▸ **YOUR INSTRUCTIONS**
List the three things that the forum reply below about RooDataHist and variable bins says you have to keep in mind.

[TEXT SEGMENT]

RooDataHist and variable bins

Hi @khsmith, and thanks for bringing this up!

I know the documentation is confusing, but fortunately things are not so complicated in the end. You just have to keep in mind three things:

  1. When plotting a TH1, the bin content is not divided by bin volume
  2. When plotting a RooDataHist, the bin content is divided by bin volume to plot the corresponding probability density
  3. When importing a TH1 to RooDataHist with RooFit::Import, you can specify that the TH1 content should already be interpreted as a probability density.

So you do everything right :smiley: Your histogram represents yields, not probability densities, so indeed using Import(...,false) is correct :+1:

There problem is that there is a bug in RooFit that the bin width correction is not done correctly when plotting with SumW2 errors! I have opened an issue to fix this, I hope to get this into the next release and maybe also a reduced version of this fix as a backport to existing ROOT releases:

Can you live with Poisson errors for now, or do we need to find a workaround until the fix is merged?

Cheers,
Jonas

PS: here is example where I do it correctly, with a little cross check: after fitting, I generate a toy dataset from the fit model and plot it together with the original data (yellow vs. black dots). If things are correct, the datasets will be statistically compatible. If you use DataError(RooAbsData::SumW2), this will break until the fix is merged.

[/TEXT SEGMENT]
[STUDY MATERIAL]

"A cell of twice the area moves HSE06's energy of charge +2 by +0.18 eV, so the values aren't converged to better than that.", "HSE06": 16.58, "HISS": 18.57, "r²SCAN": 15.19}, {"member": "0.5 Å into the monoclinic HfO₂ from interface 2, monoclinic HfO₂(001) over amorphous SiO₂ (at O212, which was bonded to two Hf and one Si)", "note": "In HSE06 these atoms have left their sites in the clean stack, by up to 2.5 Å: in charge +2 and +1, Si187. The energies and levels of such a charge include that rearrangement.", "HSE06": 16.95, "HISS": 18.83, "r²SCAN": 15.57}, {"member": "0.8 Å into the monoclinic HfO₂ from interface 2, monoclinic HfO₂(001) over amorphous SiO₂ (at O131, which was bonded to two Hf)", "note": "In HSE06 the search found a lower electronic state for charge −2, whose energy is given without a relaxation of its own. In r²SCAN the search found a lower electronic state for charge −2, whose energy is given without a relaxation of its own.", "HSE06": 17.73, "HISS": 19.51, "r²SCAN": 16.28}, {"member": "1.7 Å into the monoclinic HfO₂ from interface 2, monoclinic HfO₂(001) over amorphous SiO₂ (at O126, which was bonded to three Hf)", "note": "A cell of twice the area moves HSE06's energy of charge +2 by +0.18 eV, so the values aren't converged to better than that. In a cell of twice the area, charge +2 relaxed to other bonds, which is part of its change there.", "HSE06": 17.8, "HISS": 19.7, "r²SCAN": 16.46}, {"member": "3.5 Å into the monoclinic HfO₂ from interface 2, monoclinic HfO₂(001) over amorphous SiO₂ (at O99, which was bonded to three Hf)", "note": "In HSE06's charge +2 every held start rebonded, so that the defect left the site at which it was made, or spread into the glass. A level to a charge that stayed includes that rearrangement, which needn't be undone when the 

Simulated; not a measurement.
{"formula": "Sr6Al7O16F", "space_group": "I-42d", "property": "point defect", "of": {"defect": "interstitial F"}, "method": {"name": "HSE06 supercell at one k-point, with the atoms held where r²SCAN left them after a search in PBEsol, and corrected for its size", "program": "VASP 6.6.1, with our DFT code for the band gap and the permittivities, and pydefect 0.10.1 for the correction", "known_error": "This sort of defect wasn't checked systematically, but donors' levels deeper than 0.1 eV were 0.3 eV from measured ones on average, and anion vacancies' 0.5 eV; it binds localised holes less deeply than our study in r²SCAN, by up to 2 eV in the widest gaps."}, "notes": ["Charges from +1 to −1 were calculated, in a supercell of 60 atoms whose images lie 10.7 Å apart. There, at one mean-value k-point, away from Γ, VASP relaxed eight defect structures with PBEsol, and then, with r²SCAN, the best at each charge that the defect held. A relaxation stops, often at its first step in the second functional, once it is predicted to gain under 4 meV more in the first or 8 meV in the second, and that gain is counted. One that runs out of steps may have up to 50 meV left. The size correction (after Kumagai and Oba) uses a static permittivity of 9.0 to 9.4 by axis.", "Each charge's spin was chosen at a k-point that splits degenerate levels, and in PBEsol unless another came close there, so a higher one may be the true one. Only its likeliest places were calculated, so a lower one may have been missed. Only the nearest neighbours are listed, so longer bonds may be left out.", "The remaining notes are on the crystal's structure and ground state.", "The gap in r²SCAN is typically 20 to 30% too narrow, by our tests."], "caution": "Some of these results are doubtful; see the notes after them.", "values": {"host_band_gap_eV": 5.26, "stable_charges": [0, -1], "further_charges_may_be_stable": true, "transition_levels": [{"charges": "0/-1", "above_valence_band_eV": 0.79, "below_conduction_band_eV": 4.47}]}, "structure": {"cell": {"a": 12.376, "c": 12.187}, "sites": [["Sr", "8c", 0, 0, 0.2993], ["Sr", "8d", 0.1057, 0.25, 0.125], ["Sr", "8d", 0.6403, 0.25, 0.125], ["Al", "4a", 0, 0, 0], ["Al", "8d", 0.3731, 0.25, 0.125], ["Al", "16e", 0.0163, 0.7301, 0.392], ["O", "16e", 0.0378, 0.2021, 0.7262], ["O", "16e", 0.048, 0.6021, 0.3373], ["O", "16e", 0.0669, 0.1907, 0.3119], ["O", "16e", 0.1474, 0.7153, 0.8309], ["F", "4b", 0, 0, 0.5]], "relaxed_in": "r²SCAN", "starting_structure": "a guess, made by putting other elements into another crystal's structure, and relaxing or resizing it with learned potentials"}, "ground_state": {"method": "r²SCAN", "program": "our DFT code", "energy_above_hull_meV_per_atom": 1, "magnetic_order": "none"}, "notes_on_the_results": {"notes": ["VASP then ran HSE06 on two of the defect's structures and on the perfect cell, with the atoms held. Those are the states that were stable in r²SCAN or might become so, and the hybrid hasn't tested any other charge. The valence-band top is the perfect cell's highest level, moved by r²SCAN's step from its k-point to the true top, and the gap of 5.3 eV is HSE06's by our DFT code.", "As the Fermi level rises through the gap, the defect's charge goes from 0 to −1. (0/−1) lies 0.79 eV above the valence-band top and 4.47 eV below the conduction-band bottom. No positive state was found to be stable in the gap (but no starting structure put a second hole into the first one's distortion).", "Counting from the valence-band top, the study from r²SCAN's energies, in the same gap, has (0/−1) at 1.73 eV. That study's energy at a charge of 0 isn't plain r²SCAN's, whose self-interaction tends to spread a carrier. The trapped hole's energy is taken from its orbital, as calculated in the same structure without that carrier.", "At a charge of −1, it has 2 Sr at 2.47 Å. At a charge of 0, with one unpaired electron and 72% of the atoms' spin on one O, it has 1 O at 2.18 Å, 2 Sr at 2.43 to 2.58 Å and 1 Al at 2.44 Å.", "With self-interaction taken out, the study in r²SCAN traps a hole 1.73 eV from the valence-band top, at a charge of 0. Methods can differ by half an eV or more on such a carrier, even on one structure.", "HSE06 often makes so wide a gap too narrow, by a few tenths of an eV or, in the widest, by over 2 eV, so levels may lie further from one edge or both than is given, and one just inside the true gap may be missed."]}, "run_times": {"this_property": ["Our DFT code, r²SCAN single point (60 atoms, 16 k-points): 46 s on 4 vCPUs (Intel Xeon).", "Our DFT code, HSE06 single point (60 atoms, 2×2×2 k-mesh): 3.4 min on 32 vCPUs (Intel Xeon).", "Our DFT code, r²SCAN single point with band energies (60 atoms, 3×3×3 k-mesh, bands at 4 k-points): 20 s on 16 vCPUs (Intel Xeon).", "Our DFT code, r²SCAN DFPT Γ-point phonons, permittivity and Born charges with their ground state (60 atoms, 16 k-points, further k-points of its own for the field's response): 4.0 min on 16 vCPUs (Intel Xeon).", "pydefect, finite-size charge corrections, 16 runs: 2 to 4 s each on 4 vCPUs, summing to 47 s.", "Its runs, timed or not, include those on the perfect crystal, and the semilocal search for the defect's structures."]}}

[/STUDY MATERIAL]
[STUDY MATERIAL]

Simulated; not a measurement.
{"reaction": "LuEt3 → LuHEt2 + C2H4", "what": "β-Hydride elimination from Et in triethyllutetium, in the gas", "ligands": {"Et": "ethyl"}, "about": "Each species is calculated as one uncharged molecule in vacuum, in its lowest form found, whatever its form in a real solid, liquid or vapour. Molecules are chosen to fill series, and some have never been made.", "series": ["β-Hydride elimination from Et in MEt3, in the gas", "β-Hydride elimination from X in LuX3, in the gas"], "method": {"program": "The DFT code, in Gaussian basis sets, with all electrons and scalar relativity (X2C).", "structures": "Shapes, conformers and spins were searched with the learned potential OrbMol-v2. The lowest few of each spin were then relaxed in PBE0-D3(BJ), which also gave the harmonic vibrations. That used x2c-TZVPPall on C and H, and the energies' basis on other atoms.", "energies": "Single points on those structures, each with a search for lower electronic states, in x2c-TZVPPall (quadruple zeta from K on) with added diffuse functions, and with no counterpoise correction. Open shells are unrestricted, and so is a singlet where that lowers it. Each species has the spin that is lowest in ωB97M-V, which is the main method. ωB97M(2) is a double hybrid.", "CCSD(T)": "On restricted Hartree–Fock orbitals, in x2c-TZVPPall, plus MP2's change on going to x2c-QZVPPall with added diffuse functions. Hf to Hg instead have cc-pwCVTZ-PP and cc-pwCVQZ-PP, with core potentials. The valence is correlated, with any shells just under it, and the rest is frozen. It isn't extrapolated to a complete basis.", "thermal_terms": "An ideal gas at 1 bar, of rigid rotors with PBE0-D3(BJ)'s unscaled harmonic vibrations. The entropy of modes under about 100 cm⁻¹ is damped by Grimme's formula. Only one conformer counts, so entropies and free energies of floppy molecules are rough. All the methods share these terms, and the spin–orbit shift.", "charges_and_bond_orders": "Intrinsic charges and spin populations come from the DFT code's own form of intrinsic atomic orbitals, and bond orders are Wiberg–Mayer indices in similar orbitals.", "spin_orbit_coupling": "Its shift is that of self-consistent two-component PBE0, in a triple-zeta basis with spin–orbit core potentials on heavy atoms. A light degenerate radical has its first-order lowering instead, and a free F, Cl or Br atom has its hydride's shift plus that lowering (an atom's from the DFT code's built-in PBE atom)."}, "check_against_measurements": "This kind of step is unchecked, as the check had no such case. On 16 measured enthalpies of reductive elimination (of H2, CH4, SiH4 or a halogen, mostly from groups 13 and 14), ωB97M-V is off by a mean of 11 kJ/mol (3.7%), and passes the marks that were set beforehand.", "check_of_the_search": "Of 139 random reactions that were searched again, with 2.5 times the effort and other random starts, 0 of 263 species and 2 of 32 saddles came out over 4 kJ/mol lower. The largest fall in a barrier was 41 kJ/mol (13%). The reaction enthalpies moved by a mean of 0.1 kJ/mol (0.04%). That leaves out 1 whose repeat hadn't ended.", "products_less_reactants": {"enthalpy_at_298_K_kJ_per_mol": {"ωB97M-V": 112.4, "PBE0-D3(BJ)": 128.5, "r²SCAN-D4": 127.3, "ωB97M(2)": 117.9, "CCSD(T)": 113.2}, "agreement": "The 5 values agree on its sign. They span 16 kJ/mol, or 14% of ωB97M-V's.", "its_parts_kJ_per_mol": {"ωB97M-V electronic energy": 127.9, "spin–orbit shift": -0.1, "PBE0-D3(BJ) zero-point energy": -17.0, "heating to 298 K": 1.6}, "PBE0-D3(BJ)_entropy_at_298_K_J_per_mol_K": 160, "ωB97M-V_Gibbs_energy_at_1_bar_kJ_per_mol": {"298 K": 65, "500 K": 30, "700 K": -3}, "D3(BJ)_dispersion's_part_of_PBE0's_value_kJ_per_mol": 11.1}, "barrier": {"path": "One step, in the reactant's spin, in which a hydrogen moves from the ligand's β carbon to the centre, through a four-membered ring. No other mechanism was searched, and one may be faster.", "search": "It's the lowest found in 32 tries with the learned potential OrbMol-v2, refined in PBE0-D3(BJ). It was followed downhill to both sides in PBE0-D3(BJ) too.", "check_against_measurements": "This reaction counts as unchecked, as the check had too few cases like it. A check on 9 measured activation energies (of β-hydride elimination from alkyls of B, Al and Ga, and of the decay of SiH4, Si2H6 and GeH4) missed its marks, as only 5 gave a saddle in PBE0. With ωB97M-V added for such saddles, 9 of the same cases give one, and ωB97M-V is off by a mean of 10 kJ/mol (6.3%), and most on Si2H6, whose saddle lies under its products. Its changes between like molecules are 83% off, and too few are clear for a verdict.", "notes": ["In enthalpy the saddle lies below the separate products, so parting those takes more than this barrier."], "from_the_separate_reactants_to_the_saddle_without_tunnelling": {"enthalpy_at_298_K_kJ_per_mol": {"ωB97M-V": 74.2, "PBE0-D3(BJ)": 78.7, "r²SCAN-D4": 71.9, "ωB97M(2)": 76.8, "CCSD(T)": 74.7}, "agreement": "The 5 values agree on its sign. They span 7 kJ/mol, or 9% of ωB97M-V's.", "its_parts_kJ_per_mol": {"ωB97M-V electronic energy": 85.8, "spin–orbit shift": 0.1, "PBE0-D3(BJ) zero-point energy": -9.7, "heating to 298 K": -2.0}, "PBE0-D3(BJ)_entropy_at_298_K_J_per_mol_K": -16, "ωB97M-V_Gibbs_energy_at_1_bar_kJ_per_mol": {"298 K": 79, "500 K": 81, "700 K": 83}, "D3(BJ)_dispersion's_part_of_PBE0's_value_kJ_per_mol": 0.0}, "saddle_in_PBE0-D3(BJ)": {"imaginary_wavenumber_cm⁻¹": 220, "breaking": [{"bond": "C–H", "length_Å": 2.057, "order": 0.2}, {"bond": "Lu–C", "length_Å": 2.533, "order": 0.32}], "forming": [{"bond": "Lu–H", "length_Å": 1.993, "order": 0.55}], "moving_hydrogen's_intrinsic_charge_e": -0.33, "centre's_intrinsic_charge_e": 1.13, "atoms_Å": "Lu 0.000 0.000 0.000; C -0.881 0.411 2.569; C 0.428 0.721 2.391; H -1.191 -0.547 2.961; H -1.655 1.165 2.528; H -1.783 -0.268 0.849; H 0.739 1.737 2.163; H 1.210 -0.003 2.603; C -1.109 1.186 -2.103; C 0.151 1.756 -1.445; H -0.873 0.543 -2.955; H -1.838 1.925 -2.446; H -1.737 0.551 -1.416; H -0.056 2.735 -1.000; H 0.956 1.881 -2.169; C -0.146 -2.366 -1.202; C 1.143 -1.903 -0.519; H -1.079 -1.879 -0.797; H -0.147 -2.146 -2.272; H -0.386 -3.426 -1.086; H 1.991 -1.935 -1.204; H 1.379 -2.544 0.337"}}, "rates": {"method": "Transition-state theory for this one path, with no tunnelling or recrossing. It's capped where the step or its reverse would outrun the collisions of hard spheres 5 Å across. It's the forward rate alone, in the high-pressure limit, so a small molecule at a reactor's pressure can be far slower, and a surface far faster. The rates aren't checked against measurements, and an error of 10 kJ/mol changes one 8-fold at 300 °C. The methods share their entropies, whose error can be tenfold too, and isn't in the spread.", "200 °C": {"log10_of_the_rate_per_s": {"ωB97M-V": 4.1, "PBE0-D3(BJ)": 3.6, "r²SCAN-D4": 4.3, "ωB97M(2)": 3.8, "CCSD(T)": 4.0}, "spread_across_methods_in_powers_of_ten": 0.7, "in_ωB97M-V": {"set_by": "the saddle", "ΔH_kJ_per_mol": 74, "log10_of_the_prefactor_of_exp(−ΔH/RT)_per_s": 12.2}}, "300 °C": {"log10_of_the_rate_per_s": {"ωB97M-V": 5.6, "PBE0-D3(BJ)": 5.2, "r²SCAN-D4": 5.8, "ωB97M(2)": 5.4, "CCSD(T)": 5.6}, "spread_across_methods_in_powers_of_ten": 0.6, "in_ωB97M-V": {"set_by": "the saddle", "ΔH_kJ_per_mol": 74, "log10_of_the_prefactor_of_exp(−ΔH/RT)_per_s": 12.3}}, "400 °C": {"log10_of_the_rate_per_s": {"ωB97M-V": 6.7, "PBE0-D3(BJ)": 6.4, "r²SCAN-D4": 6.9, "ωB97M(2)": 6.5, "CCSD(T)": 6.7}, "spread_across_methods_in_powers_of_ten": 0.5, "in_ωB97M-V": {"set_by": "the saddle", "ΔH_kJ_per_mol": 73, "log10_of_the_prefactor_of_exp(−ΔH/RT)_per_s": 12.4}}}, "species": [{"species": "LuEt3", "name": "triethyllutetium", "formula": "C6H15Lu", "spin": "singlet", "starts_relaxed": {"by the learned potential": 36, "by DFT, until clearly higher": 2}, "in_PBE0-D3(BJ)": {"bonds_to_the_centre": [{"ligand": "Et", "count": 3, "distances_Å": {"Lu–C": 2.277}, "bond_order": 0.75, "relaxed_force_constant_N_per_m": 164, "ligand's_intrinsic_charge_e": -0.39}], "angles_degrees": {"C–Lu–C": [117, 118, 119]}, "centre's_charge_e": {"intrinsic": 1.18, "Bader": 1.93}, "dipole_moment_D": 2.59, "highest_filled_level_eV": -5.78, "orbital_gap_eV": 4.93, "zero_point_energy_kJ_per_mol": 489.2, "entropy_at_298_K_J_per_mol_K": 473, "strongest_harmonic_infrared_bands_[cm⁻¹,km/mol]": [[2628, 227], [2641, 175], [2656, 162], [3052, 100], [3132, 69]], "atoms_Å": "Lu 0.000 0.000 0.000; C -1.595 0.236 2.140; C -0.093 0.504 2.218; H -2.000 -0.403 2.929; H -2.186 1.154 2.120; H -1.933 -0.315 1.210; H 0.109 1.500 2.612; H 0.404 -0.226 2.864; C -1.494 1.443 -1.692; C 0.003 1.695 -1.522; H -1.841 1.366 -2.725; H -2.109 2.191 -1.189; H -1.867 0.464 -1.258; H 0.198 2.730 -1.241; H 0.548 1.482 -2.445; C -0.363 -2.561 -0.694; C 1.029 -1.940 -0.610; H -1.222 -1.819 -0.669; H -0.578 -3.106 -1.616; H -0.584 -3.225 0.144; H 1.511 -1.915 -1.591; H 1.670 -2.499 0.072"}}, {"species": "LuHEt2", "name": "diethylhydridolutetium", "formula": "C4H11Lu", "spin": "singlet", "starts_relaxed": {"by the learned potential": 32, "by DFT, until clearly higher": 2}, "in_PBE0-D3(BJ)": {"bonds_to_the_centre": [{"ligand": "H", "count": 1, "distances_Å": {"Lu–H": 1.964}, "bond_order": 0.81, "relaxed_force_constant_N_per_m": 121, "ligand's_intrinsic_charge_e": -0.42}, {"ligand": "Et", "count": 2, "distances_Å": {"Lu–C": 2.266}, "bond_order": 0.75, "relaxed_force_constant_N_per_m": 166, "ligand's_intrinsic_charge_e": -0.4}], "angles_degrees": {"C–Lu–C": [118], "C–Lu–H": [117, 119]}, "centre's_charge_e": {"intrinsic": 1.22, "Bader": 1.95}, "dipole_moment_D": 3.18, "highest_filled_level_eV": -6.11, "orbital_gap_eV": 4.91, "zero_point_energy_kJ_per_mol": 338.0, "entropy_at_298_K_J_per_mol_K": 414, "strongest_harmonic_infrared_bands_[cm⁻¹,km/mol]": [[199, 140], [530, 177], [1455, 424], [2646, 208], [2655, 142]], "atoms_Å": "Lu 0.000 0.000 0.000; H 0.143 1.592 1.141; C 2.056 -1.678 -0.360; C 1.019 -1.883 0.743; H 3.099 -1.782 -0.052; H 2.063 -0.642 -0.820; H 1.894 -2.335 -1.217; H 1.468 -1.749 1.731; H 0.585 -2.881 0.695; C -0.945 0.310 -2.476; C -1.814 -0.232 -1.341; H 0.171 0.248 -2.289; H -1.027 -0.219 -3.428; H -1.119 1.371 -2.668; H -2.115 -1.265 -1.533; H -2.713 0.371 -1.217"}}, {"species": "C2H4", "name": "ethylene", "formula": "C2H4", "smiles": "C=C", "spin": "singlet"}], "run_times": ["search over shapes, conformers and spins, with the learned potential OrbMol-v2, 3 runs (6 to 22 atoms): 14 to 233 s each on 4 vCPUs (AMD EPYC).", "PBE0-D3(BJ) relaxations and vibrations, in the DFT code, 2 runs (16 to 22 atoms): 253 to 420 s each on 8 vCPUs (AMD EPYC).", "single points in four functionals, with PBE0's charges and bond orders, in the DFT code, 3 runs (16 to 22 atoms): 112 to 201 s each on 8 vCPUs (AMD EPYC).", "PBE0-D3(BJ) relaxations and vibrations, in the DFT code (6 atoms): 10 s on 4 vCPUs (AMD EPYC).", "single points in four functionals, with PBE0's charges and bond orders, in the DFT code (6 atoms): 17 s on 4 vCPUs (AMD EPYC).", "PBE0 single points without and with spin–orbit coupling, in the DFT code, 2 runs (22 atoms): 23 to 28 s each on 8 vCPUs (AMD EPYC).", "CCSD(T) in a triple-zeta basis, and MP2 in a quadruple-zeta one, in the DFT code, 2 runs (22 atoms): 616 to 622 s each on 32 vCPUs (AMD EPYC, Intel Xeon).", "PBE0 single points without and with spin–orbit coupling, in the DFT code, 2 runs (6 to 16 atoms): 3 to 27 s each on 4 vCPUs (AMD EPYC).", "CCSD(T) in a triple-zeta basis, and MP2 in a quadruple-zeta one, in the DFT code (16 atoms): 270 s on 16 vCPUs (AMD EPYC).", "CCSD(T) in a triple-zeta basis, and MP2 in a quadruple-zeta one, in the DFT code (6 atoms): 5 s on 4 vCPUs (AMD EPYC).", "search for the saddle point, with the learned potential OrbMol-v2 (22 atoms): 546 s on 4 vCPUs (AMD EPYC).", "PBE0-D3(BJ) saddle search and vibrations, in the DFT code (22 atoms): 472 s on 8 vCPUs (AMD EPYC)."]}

[/STUDY MATERIAL]

▸ **EXPECTED ANSWER**
- When plotting a TH1, the bin content is not divided by bin volume.
- When plotting a RooDataHist, the bin content is divided by bin volume to plot the corresponding probability density.
- When importing a TH1 to RooDataHist with RooFit::Import, you can specify that the TH1 content should already be interpreted as a probability density.